The Policy interface contains a single method get_location, which returns the AvailableLocation chosen for placement or None if there is no available location.

async def get_location(
    self,
    context: StreamFlowContext,
    job: Job,
    hardware_requirement: Hardware,
    available_locations: MutableMapping[str, AvailableLocation],
    jobs: MutableMapping[str, JobAllocation],
    locations: MutableMapping[str, MutableMapping[str, LocationAllocation]],
) -> AvailableLocation | None:
    ...

The get_location method receives much information about the current execution context, enabling it to cover a broad class of potential scheduling strategies. In particular, the context parameter can query all the StreamFlow’s relevant data structures, such as the Database, the DataManager, and the DeploymentManager.

The Job parameter contains the Job object to be allocated, and the hardware_requirement parameter is a Hardware object specifying the Job’s resource requirements.
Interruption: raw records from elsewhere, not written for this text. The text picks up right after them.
Surrogate-model predictions:

We ran ML-DFT (r2SCAN) on tetragonal In2ZrNi in No. 123 and found that its imaginary dielectric function ε2 (interband only) at 5 eV is 11.
We ran ML-DFT (r2SCAN) on Ca2BNbO6 in P21/c and found that its average phonon frequency is 423 1/cm.
When Cs2LaInS4 in P-3m1 is calculated with ML-r2SCAN shifted to the HSE06 gap, the direct absorption edge (α = 10 μm⁻¹) is 3.7 eV.
When monoclinic SrCa15Bi32O64 in No. 12 is calculated with ML-r2SCAN + spin-orbit coupling, the r2SCAN band gap with spin-orbit coupling is 2.0 eV.
We ran ML-DFT (r2SCAN) on orthorhombic SbNb2S4 in No. 44 and found that its elastic modulus c12 is 30 GPa.
We ran ML-DFT (r2SCAN) on La5MgGa5Re in Cmmm and found that its color coordinate L* is 80.
We ran ML-r2SCAN+rVV10 on triclinic Ra2SrCaCdHgSe6 in No. 2 and found that its predicted ∂Eg/∂(ln V) is -0.7 eV.
When YAl4Sn in I4/mmm is calculated with ML-DFT (r2SCAN), the ρλ along the worst axis is 16 ×10⁻¹⁶ Ω m².
We ran ML-DFT (r2SCAN) on triclinic SmMoO4Cl in No. 2 and found that its average sound velocity is 2.5 km/s.
We ran ML-r2SCAN+rVV10 on tetragonal Sr4Ir3Bi8 in No. 115 and found that its color coordinate L* is 78.
When monoclinic BaZrS3 in No. 9 is calculated with ML-r2SCAN+rVV10 shifted to the HSE06 gap, the index of refraction n for 589 nm light is 3.3.
We ran ML-hybrid DFT (HSE06) on triclinic Ga8As7P in No. 2 and found that its predicted band gap in the presence of spin-orbit coupling is 1.5 eV.
We ran ML-r2SCAN+U and HSE06 on AcGaF6 in R-3m and found that its index of refraction (n) is 1.53.
When triclinic AgMo3O2N4H3 in No. 2 is calculated with ML-r2SCAN and r2SCAN+rVV10, the ωLO,max is 2945 1/cm.
When hexagonal CsHf6O2(CN2)3F15 in No. 187 is calculated with ML-r2SCANh, the volume is 15 A^3/atom.
When tetragonal Mg3Sc2CuSi9W6 in No. 139 is calculated with ML-DFT (r2SCAN), the elastic modulus c11 is 326 GPa.
We ran ML-r2SCAN+rVV10 on PdGe2Se4 in P-3m1 and found that its minimum plasma frequency is 1.2 eV.
When orthorhombic Ru3TeSe8 in No. 47 is calculated with ML-hybrid DFT (HSE06), the net spin moment is 0.00 μ_B/atom.
We ran ML-DFT (r2SCAN) on HfAl3Pd4Rh2Au9 in P3m1 and found that its imaginary dielectric function ε2 (interband only) at 1 eV is 37.
We ran ML-DFT (r2SCAN) on cubic HfPd3O in No. 221 and found that its reflectance at 550 nm is 47 %.
When tetragonal Mg2HgBeS4 in No. 121 is calculated with ML-DD-r2SCANH with spin-orbit coupling, the offset of the lowest direct gap above the band gap computed with DD-r²SCANH is 0.00 eV.
When tetragonal Hf2Pd9Zn in No. 123 is calculated with ML-DFT (r2SCAN), the N(EF) with SOC is 0.44 per eV per atom.
We ran ML-r2SCAN+rVV10 on monoclinic In3Ag3Sn3Te6S4 in No. 6 (at 300 K) and found that its median heat-carrier MFP is 17 nm.
We ran ML-r2SCAN+rVV10 on amorphous Al62Co38 oxide (remark: a learned potential made the glass) and found that its cation coordination number (mean) is 4.7.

Estimates, from a fitted model

For each compound: ML-estimated melting point [K]; ML-estimated hardness [GPa]; ML-estimated thermal conductivity [W/mK]
KRe3Se4Br2, 980, 1.6, 1.23
PdPt8, 1900, 0.74, 62
Cs3PrBr6, 1000, 0.45, 0.462
SnBi, 520, 0.59, 22.8
CrAg(AsS3)2 (space group P2/c), 920, 1.5, 1.16
Gd3Ta, 1600, 1.3, 7.9
TcHO4, 490, 2.1, 2.77
Mg2InPN4, 1900, 11, 10.2
Be2AuBr7, 490, 1.1, 1.03
Mn3Au, 1500, 3.4, 17.2
Ti6Al5, 1700, 5.2, 23.8
C3GaH9, 290, 1.3, 2.65
CrCu(FO3)2, 460, 2.3, 2.18
O4Fe5, 1500, 5.6, 4.26
MnZnSiO4, 1600, 6.3, 2.88
Si0.19Au0.81, 980, 2.5, 36.0
CoBr3, 500, 1.3, 1.28
TlBr3, 430, 0.39, 0.433
Na3N2 (space group C2/c), 780, 2.1, 3.87
Ca0.3Sr0.7F2, 1600, 1.7, 3.68
Cs3ZnH5, 640, 1.5, 1.28
Ge2Se, 880, 2.0, 4.52
LiCPSe (space group R3m), 610, 2.3, 3.85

| crystal | symmetry | theory | interband ε2 (1.25 eV) |
|---|---|---|---|
| Sr2Pd4Sn3As | P-4m2, no. 115 | ML-r2SCAN | 26.3 |
| TiTaSn3 | Cm | ML-r2SCAN | 31.5 |
| Sc2RhCu | P4/mmm, no. 123 | ML-r2SCAN | 14.1 |
| Pd3Zn5 | Cmmm, no. 65 | ML-r2SCAN | 18.4 |
| Mn16Ga8Cu9Au3 | C2/m, no. 12 | ML-r2SCAN | 29.7 |
| Ca2TiTlCrBiRh4 | Cmmm, no. 65 | ML-r2SCAN | 28.2 |
| NbIn3 | I4/mmm | ML-r2SCAN | 17.1 |
| LaRuAs2 | R-3m, no. 166 | ML-r2SCAN | 22.5 |
| Zr2Cu2Si3 | Cmcm, no. 63 | ML-r2SCAN | 29.9 |
| SrZrZn17 | R3m, no. 160 | ML-r2SCAN | 36.8 |
| La2GaGeSi | C2/m | ML-r2SCAN | 23.6 |
| ScSbS | P4/nmm, no. 129 | ML-r2SCAN | 8.7 |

The available_locations parameter contains the list of locations available for placement in the target deployment. They are obtained by calling the get_available_locations method of the related Connector object.

An AvailableLocation object should specify the stacked flag to state if the location relies on hardware resources from the underlying wrapped locations (e.g., a Docker container) or not (e.g., a Slurm submission to a remote node). When stacked is true, a Scheduler implementation should take into account the lower levels of the stack to validate if the execution environment provides enough resources for running a Job. Conversely, when stacked is false (the default value), the Scheduler should only consider hardware information provided by the current AvailableLocation object.

Note that a Scheduler implementation should run these checks before calling the get_location method of a scheduling Policy, properly filtering the available_locations parameter before propagating it. Therefore, the available_locations parameter should only contain the locations that satisfy the hardware requirements of the processed Job object.

The jobs and locations parameters describe the current status of the workflow execution. The jobs parameter is a dictionary of JobAllocation objects, containing information about all the previously allocated Job objects, indexed by their unique name. Each JobAllocation structure contains the Job name, its target, the list of locations associated with the Job execution, the current Status of the Job, and the hardware resources allocated for its execution on each selected location.

The locations parameter is the set of locations allocated to at least one Job in the past, indexed by their deployment and unique name. Each LocationAllocation object contains the location name, the name of its deployment, and the list of Job objects allocated to it, identified by their unique name.

Note that when multiple locations are stacked through the wraps directive and specify the stacked flag, a LocationAllocation object contains also the jobs allocated to the locations that wrap the associated AvailableLocation object, either directly or indirectly. Conversely, JobAllocation objects only register direct allocations.

Implementations

Type	Class
data_locality	streamflow.scheduling.policy.data_locality.DataLocalityPolicy

The DataLocalityPolicy is the default scheduling policy in StreamFlow. The adopted strategy is the following:

File input tokens are sorted by weight in descending order;
All the locations containing the related files are retrieved from the DataManager for each token. If data are already present in one of the available locations, that location is chosen for placement;
If data-driven allocation is not possible, one location is randomly picked up from the remaining ones;
If there are no available locations, return None (and queue the Job).